Farthest Field is a nonfiction epic that tells the little known story of India’s role in WWII. There were over 2.5 million men who served in the Indian Army and though the war in Europe was fought on principles like freedom, there was a lot of hypocrisy on show. The Indian soldier who laid down his life was given a raw deal. Raghu Karnad had dismissed the pictures of three soldiers that hung on the wall of his ancestral house. It was only after his grandmother, a potential source of narration, had passed away that he learned about the lives of the characters, Manek, Ganny and Bobby, within that frame. The stories of these characters also weave the stories of Europe, North Africa, West Asia and Indo-China in those heady days of war.
“I couldn’t help thinking about the Bengal Famine too, in around the 1940s, and the discrimination that soldiers of color faced in the American army,” Apurba said about the marginalization that was the norm back in those days. She also advised us to go on historical walks like the Bangalore walks.
Watch Raghu Karnad speak about his book here.
Another book that was mentioned in connection with the war was Panther Red One: The Memoirs of a Fighter Pilot by Air Marshal S. Raghavendran, a member of the small group of future fighter pilots who joined the Indian Air Force in 1947. Jaya spoke about a book called The Raj at War: A People’s History of India’s Second World War by Dr. Yasmin Khan., again a book about the largest volunteer army in history, the Indian army in pre-independent India. In this book, the reader learns about how the world war created seismic changes in the subcontinent. Another book this reminded me of was Narrow Road to the Deep North, a horrifying story of the building of an impossible railroad.
Diwakar was particularly impressed by the sweet book 84 Charing Cross Road by Helene Hanff, a memoir detailing twenty years of correspondence between the author from New York and Frankie, a bookseller in London. In days like these when writing letters is almost impossible and postal services, which were once reliable, have now fallen into disuse in many parts of the world, a book about letters has its charm. Shanina mentioned how she writes letters to her little niece as their own secret way of communication, a charming story in its own right.
Helene Hanff was a scriptwriter with financial problems.

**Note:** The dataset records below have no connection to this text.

Relaxed point defects in Sr2Ga2Ge2O (P63/mmc)

Each is one defect in a periodic cell, named by the atoms that it adds and removes. Nearby atoms may have rearranged, and its site needn't be the most stable one. Unless it was free, the lattice is the bulk crystal's, which may come from another functional.

O in place of one Sr atom (Ga28Ge28O15Sr27, charge +2), loosely relaxed in r2SCAN+rVV10:
98
Lattice="-8.4742 7.3389 0 -10.5928 -3.6694 0 -2.1186 3.6694 19.2653" pbc="T T T"
Ge -1.497 1.218 1.447
Ge -8.313 4.912 1.922
Ge -6.389 1.184 1.973
Ge -12.714 4.894 1.983
Ge -14.762 1.334 2.057
Ge -10.513 1.291 2.148
Ge -16.815 4.89 2.179
Ga -4.157 2.44 2.371
Ga -10.477 6.024 2.404
Ga -10.408 -1.203 2.807
Ga -6.281 -1.215 2.824
Ga -16.901 2.409 2.781
Ga -12.626 2.476 2.804
Ga -8.422 2.529 2.805
O -3.935 2.309 4.225
O -10.52 6.335 4.269
O -10.6 -1.249 4.811
Sr -12.695 0.023 4.822
Sr -6.083 3.53 4.779
Sr -14.814 3.693 4.846
Sr -10.516 3.874 4.811
Sr -8.423 7.281 4.817
Sr -8.427 0.049 4.852
Sr -4.117 0.021 4.863
O -16.889 2.336 4.86
O -12.636 2.54 4.854
O -8.37 2.544 4.867
O -14.75 6.174 4.905
Ga -10.515 -1.232 6.888
Ga -12.597 2.453 6.879
Ga -8.428 2.491 6.887
Ga -14.767 6.135 6.917
Ga -6.312 6.075 6.884
Ga -4.172 2.435 7.298
Ga -10.551 6.126 7.274
Ge -14.774 1.203 7.51
Ge -6.324 1.246 7.546
Ge -2.068 1.219 7.546
Ge -16.917 4.863 7.549
Ge -10.538 1.201 7.557
Ge -12.674 4.89 7.557
Ge -8.459 4.91 7.559
Sr -14.841 3.645 9.638
Sr -12.669 0 9.7
Sr -8.471 -0.043 9.676
Sr -10.588 3.614 9.703
Sr -6.379 3.664 9.722
Sr -8.44 7.335 9.746
Sr -12.732 7.297 9.751
Ge -4.26 2.42 11.727
Ge -6.363 6.092 11.742
Ge -12.75 2.414 11.755
Ge -8.514 2.393 11.783
Ge -19.109 6.098 11.781
Ge -14.847 6.05 11.762
Ge -10.637 6.056 11.773
Ga -10.677 1.191 12.424
Ga -6.392 1.16 12.388
Ga -12.767 4.809 12.424
Ga -17.003 4.867 12.399
Ga -8.516 4.865 12.392
Ga -4.28 4.852 12.385
Ga -10.668 8.501 12.4
O -6.4 1.151 14.41
Sr -6.412 3.604 14.408
O -4.27 4.84 14.449
O -17.009 4.872 14.425
O -8.486 4.872 14.439
O -10.686 8.466 14.445
Sr -12.788 -0.107 14.471
Sr -14.935 3.617 14.478
Sr -10.585 3.643 14.48
Sr -12.776 7.213 14.487
Sr -17.032 7.331 14.467
Sr -8.532 7.315 14.467
O -10.75 1.214 14.568
O -12.766 4.688 14.597
Ga -4.419 4.759 16.474
Ga -17.037 4.898 16.499
Ga -8.528 4.868 16.524
Ga -10.676 8.517 16.532
Ga -14.883 8.558 16.484
Ga -10.66 1.111 16.589
Ga -12.808 4.846 16.61
Ge -8.545 2.423 17.143
Ge -14.904 6.139 17.134
Ge -19.159 6.045 17.204
Ge -10.645 6.042 17.189
Ge -6.397 6.094 17.162
Ge -12.764 9.738 17.19
Ge -12.932 2.166 17.28
O -13.266 2.053 19.169
Sr -6.418 3.631 19.189
Sr -14.9 3.894 19.2
Sr -8.47 7.301 19.186
Sr -17.04 7.363 19.18
Sr -12.673 7.367 19.22
Sr -10.785 3.503 19.253

O in place of one Sr atom (Ga28Ge28O15Sr27, charge -2), loosely relaxed in r2SCAN+rVV10:
98
Lattice="-8.4742 7.3389 0 -10.5928 -3.6694 0 -2.1186 3.6694 19.2653" pbc="T T T"
O -8.478 4.604 0.614
Ge -8.48 -2.417 2.116
Ge -14.831 1.246 2.119
Ge -10.589 1.263 2.124
Ge -6.363 1.253 2.113
Ge -2.115 1.257 2.111
Ge -12.719 4.924 2.111
Ge -8.475 4.933 2.38
Ga -10.571 -1.201 2.728
Ga -12.693 2.487 2.732
Ga -6.347 -1.193 2.751
Ga -16.894 2.526 2.781
Ga -4.214 2.468 2.75
Ga -10.609 6.197 2.779
Ga -8.449 2.442 2.858
Sr -12.709 0.036 4.807
Sr -4.227 0.052 4.835
O -12.712 2.488 4.848
Sr -14.815 3.72 4.838
Sr -10.599 3.687 4.838
Sr -6.336 3.697 4.844
Sr -8.466 7.407 4.826
O -10.595 -1.171 4.868
Sr -8.46 -0.011 4.854
O -8.464 2.443 4.92
O -16.946 2.487 4.862
O -4.239 2.5 4.887
O -10.578 6.149 4.86
O -14.792 6.164 4.89
Ga -10.585 -1.189 6.921
Ga -12.694 2.473 6.91
Ga -8.451 2.454 6.939
Ga -4.213 2.477 6.926
Ga -14.79 6.147 6.932
Ga -10.569 6.144 6.909
Ga -6.339 6.149 6.913
Ge -10.606 1.244 7.583
Ge -6.344 1.241 7.597
Ge -2.119 1.241 7.574
Ge -14.831 1.252 7.569
Ge -16.949 4.92 7.565
Ge -12.699 4.91 7.576
Ge -8.473 4.912 7.551
Sr -8.485 0.017 9.645
Sr -14.832 3.689 9.646
Sr -6.358 3.681 9.65
Sr -12.719 0.007 9.653
Sr -10.593 3.691 9.655
Sr -12.701 7.353 9.66
Sr -8.479 7.358 9.651
Ge -12.721 2.456 11.695
Ge -8.485 2.46 11.69
Ge -4.248 2.454 11.709
Ge -19.079 6.132 11.701
Ge -14.843 6.126 11.668
Ge -10.589 6.13 11.701
Ge -6.361 6.121 11.688
Ga -16.976 4.894 12.342
Ga -12.744 4.907 12.338
Ga -14.859 1.228 12.362
Ga -10.623 1.235 12.366
Ga -6.397 1.217 12.351
Ga -8.492 4.895 12.37
Ga -10.619 8.57 12.375
O -12.743 4.9 14.349
O -10.61 1.238 14.394
O -6.399 1.194 14.366
Sr -14.844 3.664 14.436
Sr -10.613 3.685 14.444
Sr -6.354 3.65 14.449
O -16.956 4.871 14.351
O -8.465 4.873 14.398
O -4.251 4.89 14.391
Sr -16.984 7.33 14.445
O -10.608 8.562 14.399
Sr -12.725 0.005 14.465
Sr -12.728 7.346 14.45
Sr -8.496 7.336 14.45
Ga -10.637 1.228 16.539
Ga -16.991 4.915 16.484
Ga -12.748 4.87 16.487
Ga -8.497 4.89 16.522
Ga -4.254 4.89 16.533
Ga -14.844 8.569 16.51
Ga -10.619 8.589 16.551
Ge -12.724 2.443 17.148
Ge -4.251 2.472 17.125
Ge -19.073 6.143 17.126
Ge -14.839 6.12 17.134
Ge -10.606 6.091 17.084
Ge -6.36 6.14 17.122
Ge -8.47 2.455 17.151
Sr -12.642 7.418 19.211
Sr -8.55 7.405 19.221
O 5.925 3.473 21.106
O 10.933 10.376 21.076
O 3.388 1.692 21.231
O 3.556 4.977 21.193
O 8.411 9.535 21.287
O 6.207 0.535 21.44
Hf 10.133 2.777 21.551
Hf 4.723 7.411 21.692
Hf 1.631 0.734 21.906
O 4.735 9.47 21.927
O 10.997 8.008 22.049
O 6.741 8.019 22.165
O 1.424 5.954 22.298
Hf 10.22 5.931 22.516
O 7.808 2.544 22.646
O 5.767 5.911 22.61
Hf 6.631 10.066 22.75
O 10.861 1.175 22.939
O 1.711 3.207 22.917
Hf 9.934 9.891 22.877
Hf 6.547 4.099 23.005
Hf 2.923 4.645 23.139
O 1.657 9.736 23.054
O 10.308 3.977 23.185
O 8.285 5.506 23.45
O 3.59 7.315 23.364
Hf 1.563 7.722 23.479
O 4.622 3.497 23.624
O 8.324 10.915 23.556
O 8.874 8.278 23.772
O 2.356 0.986 23.851
Hf 7.131 7.102 24.112
O 5.757 0.596 24.214
Hf 0.55 2.449 24.514
O 10.954 6.732 24.459
O 6.108 8.909 24.505
Hf 7.754 1.513 24.674
O 2.443 5.68 24.82
O 10.791 9.702 24.773
Hf 4.079 1.894 24.863
Zn 9.16 4.146 24.904
O 7.21 3.591 24.978
O 9.555 2.106 25.087
Hf 1.871 10.415 25.128
O 5.619 6.096 25.218
O 2.132 8.37 25.31
Hf 3.924 7.13 25.471
O 2.423 2.938 25.587
O 0.001 4.114 25.718
Hf 9.856 8.123 25.666
O 3.713 0.045 25.768
O 8.187 7.036 25.915
O 0.808 0.921 26.056
Hf 5.59 10.181 26.081
O 7.335 0.356 26.3
Zn 5.934 4.396 26.288
O 5.164 2.584 26.359
Hf 1.101 5.655 26.404

A periodic cell (Ga11H2Hf40In11O156Zn44), relaxed in r2SCAN:
264
Lattice="11 0 0 0 11 0 0 0 26.5684" pbc="T T T"
O 4.39 8.576 0.105
O 10.904 7.094 0.538
O 2.935 6.446 0.655
O 9.711 9.486 0.847
In 1.5 2.491 0.863
O 6.748 8.962 0.936
Zn 7.326 7.106 1.127
Zn 0.151 10.774 1.076
O 6.169 5.541 1.287
O 1.888 9.956 1.372
Zn 5.879 1.779 1.469
O 1.278 4.453 1.478
Zn 2.878 8.348 1.475
O 5.161 10.964 1.513
In 7.987 10.493 1.602
O 10.864 1.557 2.001
Zn 4.425 5.975 1.981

She started writing letters to Frank in her quest for antiquarian books. It was the post World War scenario and UK was battling food shortages. Hanff began sending food packets to her new found friends. The letters are unique as they move from the breezy American style to the formal British one. The book was wildly popular and Hanff made a fortune when her book was adapted to radio, theater and a movie. It was her royalties from the book that helped her visit the UK for the first time. She has chronicled this in her second book- The Duchess of Bloomsbury Street.
Sticking to the World War II theme, Diwakar spoke about another interesting book that gave a new perspective of the war. Most books feature the Allied perspective and this one called First and the Last by Adolf Galland is a book from the Axis point of view. In a very dry and meticulous manner, Galland talks about war as nothing but statistics being raked up. Even personal loss means just another number in the war. Galland looks at how genius war strategy went horribly wrong.
Sushmith spoke the book Seven Years in Tibet, a memoir by Heinrich Harrer about his brilliant escape across the Himalayas and into Tibet. He was in the Himalayas when World War II broke out and then he was imprisoned by the British. He fled to Lhasa, the forbidden city and became friend and guide to the Dalai Lama who was then just a child. The book has been adapted into a movie too.